**PROBLEM DESCRIPTION:**
With both ends included, repeat exactly the lines of the entries below from the one containing "GaV4Te8 (space group" down to the one containing "Task: estimate the diffusion", and no others.
-*-
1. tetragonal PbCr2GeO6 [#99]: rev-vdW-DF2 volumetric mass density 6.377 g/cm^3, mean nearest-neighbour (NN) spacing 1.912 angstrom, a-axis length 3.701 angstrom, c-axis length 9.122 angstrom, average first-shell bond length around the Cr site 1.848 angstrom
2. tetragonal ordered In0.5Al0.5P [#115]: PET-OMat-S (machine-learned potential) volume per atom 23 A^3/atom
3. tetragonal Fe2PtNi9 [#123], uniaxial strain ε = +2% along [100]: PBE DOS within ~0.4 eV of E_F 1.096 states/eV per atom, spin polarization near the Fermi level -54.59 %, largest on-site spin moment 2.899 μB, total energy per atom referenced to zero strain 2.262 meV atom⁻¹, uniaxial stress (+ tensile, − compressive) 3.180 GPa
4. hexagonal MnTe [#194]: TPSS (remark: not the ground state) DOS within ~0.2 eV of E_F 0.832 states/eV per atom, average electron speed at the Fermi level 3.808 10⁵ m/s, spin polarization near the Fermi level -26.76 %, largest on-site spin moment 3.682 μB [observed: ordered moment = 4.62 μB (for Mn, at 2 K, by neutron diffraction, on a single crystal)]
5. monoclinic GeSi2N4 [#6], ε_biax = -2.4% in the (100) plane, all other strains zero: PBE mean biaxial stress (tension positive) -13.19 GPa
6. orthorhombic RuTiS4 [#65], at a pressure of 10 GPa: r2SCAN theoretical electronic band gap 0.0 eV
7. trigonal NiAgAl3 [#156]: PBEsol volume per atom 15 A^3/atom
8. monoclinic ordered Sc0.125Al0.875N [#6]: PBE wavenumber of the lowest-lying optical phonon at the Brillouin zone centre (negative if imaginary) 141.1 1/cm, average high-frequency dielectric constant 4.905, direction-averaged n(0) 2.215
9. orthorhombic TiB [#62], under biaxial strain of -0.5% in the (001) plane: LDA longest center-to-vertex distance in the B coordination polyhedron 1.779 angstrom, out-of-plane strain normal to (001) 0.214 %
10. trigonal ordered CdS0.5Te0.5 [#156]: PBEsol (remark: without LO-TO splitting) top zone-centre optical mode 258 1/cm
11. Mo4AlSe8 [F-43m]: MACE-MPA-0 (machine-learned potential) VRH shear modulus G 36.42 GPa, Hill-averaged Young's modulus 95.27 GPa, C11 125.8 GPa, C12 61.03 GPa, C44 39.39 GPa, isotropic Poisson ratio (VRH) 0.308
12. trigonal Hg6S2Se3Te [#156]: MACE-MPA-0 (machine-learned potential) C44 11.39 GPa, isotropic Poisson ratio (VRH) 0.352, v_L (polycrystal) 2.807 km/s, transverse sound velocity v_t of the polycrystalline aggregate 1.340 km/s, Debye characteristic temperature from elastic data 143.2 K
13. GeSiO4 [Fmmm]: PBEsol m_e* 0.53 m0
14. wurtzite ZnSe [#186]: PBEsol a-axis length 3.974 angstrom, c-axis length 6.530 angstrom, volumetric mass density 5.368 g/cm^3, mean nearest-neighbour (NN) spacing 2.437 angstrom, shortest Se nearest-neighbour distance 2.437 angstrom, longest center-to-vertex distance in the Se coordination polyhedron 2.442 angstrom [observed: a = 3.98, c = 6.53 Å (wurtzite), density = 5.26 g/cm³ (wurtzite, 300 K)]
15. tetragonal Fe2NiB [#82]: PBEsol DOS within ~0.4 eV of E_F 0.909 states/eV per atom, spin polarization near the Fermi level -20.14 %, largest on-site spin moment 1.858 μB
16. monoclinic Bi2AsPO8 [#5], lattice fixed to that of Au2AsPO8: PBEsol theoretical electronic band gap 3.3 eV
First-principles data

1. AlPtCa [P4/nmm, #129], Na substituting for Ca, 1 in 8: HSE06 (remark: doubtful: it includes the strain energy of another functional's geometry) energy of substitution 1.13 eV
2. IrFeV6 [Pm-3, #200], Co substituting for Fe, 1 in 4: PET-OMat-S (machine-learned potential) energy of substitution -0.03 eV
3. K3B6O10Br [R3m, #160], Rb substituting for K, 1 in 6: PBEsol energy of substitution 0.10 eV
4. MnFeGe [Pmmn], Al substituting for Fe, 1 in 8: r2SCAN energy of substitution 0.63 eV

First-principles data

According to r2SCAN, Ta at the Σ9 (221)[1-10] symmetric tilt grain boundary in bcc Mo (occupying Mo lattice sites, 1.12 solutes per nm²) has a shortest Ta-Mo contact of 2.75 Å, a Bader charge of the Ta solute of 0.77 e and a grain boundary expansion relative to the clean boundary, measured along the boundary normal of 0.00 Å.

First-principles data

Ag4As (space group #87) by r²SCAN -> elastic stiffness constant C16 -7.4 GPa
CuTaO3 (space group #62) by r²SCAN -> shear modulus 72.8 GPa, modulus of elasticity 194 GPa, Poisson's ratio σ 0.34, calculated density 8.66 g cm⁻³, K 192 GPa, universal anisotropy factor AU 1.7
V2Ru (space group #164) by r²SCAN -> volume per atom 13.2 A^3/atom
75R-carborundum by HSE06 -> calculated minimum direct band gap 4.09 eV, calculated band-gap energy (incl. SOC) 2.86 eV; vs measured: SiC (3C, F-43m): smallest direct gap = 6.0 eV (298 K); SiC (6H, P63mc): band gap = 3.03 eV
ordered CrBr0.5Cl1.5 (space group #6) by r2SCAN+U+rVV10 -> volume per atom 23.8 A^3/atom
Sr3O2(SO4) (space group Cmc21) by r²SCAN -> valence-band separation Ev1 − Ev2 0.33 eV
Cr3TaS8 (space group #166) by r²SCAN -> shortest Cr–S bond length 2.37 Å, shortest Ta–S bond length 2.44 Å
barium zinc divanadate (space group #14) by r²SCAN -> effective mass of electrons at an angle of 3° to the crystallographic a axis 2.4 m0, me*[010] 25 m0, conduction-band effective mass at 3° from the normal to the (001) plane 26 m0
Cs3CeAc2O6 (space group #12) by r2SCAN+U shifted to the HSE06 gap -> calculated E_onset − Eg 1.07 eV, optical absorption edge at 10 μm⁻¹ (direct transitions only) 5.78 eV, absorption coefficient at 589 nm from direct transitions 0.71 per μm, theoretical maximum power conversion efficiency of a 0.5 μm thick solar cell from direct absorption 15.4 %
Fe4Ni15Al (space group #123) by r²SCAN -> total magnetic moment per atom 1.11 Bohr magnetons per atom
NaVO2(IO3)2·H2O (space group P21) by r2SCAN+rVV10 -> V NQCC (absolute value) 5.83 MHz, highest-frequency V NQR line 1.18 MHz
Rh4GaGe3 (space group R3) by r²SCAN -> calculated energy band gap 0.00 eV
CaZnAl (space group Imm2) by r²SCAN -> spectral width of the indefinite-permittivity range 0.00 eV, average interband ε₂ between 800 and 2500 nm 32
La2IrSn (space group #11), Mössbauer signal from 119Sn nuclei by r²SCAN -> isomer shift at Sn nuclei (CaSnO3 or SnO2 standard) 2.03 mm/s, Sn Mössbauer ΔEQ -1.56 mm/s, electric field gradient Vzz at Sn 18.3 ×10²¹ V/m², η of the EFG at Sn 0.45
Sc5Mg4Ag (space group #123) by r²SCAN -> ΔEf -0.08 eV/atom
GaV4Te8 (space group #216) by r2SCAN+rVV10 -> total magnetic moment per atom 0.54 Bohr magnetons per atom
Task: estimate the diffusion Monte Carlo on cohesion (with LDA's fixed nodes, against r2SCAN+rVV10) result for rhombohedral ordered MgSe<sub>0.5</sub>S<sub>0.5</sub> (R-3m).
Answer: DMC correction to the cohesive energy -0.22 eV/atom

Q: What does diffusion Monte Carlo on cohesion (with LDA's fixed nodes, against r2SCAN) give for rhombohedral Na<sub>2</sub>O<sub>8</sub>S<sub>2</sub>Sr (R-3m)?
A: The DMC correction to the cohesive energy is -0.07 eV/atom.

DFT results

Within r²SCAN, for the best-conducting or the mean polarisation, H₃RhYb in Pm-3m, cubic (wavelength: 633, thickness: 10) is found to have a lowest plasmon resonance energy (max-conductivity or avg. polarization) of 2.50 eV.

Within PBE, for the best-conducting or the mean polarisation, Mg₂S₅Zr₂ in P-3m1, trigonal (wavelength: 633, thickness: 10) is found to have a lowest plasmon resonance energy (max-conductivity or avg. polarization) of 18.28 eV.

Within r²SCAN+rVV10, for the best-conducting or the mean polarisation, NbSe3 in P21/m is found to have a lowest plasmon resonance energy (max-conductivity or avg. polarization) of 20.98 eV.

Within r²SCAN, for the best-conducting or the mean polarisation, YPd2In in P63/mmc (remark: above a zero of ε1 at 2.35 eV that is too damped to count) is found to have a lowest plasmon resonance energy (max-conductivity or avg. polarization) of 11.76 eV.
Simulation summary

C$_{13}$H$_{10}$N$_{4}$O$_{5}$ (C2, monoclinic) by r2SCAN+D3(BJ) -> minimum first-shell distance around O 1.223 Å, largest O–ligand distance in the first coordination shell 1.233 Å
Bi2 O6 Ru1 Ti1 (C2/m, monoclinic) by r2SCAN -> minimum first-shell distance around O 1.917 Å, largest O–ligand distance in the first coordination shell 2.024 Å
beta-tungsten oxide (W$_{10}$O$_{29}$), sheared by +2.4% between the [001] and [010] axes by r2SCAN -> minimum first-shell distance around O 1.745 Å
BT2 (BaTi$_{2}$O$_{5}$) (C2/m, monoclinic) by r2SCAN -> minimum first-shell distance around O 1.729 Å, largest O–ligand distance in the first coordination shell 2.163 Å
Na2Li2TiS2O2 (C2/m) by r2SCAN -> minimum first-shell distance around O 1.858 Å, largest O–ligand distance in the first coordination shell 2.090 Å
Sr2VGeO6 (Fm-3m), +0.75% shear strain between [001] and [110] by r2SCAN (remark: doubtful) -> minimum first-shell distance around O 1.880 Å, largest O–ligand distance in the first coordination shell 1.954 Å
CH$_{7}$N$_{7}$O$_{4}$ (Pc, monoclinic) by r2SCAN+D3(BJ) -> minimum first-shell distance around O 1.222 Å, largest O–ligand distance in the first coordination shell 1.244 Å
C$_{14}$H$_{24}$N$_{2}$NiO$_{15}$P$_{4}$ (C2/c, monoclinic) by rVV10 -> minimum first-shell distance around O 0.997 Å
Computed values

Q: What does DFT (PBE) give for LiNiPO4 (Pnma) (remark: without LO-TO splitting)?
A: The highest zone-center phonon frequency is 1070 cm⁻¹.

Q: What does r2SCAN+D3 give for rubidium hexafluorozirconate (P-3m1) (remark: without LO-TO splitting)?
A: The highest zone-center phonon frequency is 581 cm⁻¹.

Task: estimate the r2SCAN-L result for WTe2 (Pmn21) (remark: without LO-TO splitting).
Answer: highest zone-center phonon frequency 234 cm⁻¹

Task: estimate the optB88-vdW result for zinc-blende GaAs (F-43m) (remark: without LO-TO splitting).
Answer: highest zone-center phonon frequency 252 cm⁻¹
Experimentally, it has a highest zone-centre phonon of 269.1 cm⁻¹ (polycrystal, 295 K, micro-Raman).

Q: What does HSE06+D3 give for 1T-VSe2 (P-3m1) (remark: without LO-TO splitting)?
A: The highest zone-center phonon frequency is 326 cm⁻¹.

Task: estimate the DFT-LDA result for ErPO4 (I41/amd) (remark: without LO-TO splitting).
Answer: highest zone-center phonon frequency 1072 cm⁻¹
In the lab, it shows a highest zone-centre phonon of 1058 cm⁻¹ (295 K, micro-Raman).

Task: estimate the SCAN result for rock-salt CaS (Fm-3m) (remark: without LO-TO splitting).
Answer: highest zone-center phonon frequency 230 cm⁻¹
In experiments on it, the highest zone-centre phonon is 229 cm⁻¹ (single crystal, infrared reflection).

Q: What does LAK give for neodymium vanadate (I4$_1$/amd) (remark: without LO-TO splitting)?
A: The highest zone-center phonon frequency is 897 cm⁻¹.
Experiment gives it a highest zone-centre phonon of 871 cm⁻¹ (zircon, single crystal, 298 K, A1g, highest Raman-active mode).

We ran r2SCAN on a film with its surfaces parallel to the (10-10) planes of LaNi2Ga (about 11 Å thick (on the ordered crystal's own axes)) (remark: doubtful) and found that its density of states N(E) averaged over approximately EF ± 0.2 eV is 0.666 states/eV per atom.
-*-
**WRITTEN ANSWER:**
GaV4Te8 (space group #216) by r2SCAN+rVV10 -> total magnetic moment per atom 0.54 Bohr magnetons per atom
Task: estimate the diffusion Monte Carlo on cohesion (with LDA's fixed nodes, against r2SCAN+rVV10) result for rhombohedral ordered MgSe<sub>0.5</sub>S<sub>0.5</sub> (R-3m).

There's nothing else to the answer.